Kalman-Inspired Feature Propagation for Video Face Super-Resolution
Ruicheng Feng, Chongyi Li, Chen Change Loy
TL;DR
This work targets the dual challenges of facial detail fidelity and temporal coherence in video face super-resolution (VFSR). It introduces KEEP, a Kalman-inspired feature propagation framework that maintains a latent face prior over time by recurrently updating a latent state $z_t$ with information from previously restored frames, guided by a learned Kalman gain network. The method formulates a state-space model in latent space, using a CodeFormer-based generative backbone and a Kalman Filter Network to fuse predictive and observed information, with local temporal consistency enforced via cross-frame attention. Empirical results on VFHQ show that KEEP improves both fidelity (PSNR/SSIM/LPIPS) and temporal stability (IDS/AKD) compared to frame-by-frame image-based SR and standard VSR baselines, including robustness to severe degradations and non-frontal views; code and video demos are provided.
Abstract
Despite the promising progress of face image super-resolution, video face super-resolution remains relatively under-explored. Existing approaches either adapt general video super-resolution networks to face datasets or apply established face image super-resolution models independently on individual video frames.
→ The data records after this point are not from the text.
Crystal & Space group & Functional & Remark & E$_f$ [eV/atom] & expt. \\
\hline
boron phosphide & P6$_3$/mmc & r2SCAN+rVV10 & - & -0.08 & BP (F-43m): formation enthalpy -115.5 kJ/mol (298 K, fluorine combustion calorimetry) \\
CdSnHg$_2$S$_4$ & Pmmm & r2SCAN meta-GGA & doubtful & -0.32 & - \\
CuGeO$_2$ & Cm & rev-vdW-DF2 & - & -0.87 & - \\
Hg$_7$Se$_2$Te$_5$ & R3m & r2SCAN meta-GGA & - & -0.19 & - \\
zirconium diselenide & P2$_1$/c & optB88-vdW & - & -1.31 & - \\
LiAgCo2O4 & C2/m & r2SCAN meta-GGA & doubtful: it includes the strain energy of another functional's geometry & -1.24 & - \\
bismuth telluride chloride & P6$_3$mc & PET-MAD-S 1.6+D3(BJ) (machine-learned potential) & - & -0.73 & formation enthalpy -165 kJ/mol (give or take 0.023, at 298 K, from vapour pressures) \\
zircon-type scandium orthophosphate & I4$_1$/amd & DFT (PBEsol) & - & -3.03 & - \\
Pt$_2$In$_3$ & P$\bar{3}$m1 & PET-OMat-S (machine-learned potential) & - & -0.47 & - \\
PbSrHfSnO6 & P4/mmm & DFT (PBE) & - & -2.33 & - \\
Ge$_2$N$_2$O & Imm2 & DFT (PBE) & - & -0.50 & - \\
MgSnS$_2$ & P4/mmm & revPBE & - & -0.75 & - \\
Pb$_3$ZrSn$_2$O$_9$ & P4mm & MACE-MPA-0 (machine-learned potential) & doubtful: it includes the strain energy of another functional's geometry & -1.87 & - \\
WTiO$_4$ & Cmmm & DFT (PBE) & - & -2.40 & - \\
RuRhCo2 & P4/mmm & DFT (PBEsol) & - & 0.15 & - \\
Sn$_3$SiO$_8$ & P3m1 & MACE-MPA-0 (machine-learned potential) & - & -1.71 & - \\
GaB2P3 & I-4m2 & DFT (PBE) & - & -0.23 & - \\
hexagonal indium(III) nitride & - & r2SCAN meta-GGA & - & -0.10 & formation enthalpy -17 kJ/mol (298 K, Barin thermochemical tables) \\
CaRu$_2$P$_2$ & I4/mmm & r2SCAN meta-GGA & - & -1.01 & - \\
Sn$_4$ZnS$_5$ & I4/mmm & PET-OMAD-S (machine-learned potential) & - & -0.46 & - \\
TiTaW$_2$ & P4/mmm & DFT (PBEsol) & - & -0.01 & - \\
NaCaBO$_3$ & C2/c & DFT (PBEsol) & - & -2.59 & - \\
In$_2$GaAlSe$_6$ & P$\bar{6}$m2 & r2SCAN meta-GGA & - & -0.61 & - \\
Ta3NbO10 & Pm & MACE-MPA-0 (machine-learned potential) & doubtful & -2.96 & - \\
Li$_2$AgSbBr$_6$ & Fm$\bar{3}$m & DFT (PBEsol) & - & -0.79 & - \\
NbCu$_5$ & R$\bar{3}$c & DFT (PBE) & - & 0.14 & - \\
TiAsCl & P3m1 & DFT-LDA & - & -1.06 & - \\
SnHf3C2Ge2 & P3m1 & DFT (PBE) & - & -0.05 & - \\
Mo$_6$MnSe$_8$ & R$\bar{3}$ & MACE-MPA-0 (machine-learned potential) & - & -0.46 & - \\
CoB$_2$O$_4$F & P3$_2$ & PBE+U & - & -2.30 & - \\
tantala & Pmmn & DFT (PBEsol) & - & -2.90 & Ta2O5 (β, orthorhombic): formation enthalpy -2047.3 kJ/mol \\
Pb$_2$SbNbO$_6$ & Amm2 & DFT-LDA & doubtful: it includes the strain energy of another functional's geometry & -1.90 & - \\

These paradigms encounter challenges either in reconstructing facial details or maintaining temporal consistency. To address these issues, we introduce a novel framework called Kalman-inspired Feature Propagation (KEEP), designed to maintain a stable face prior over time. The Kalman filtering principles offer our method a recurrent ability to use the information from previously restored frames to guide and regulate the restoration process of the current frame. Extensive experiments demonstrate the effectiveness of our method in capturing facial details consistently across video frames. Code and video demo are available at https://jnjaby.github.io/projects/KEEP.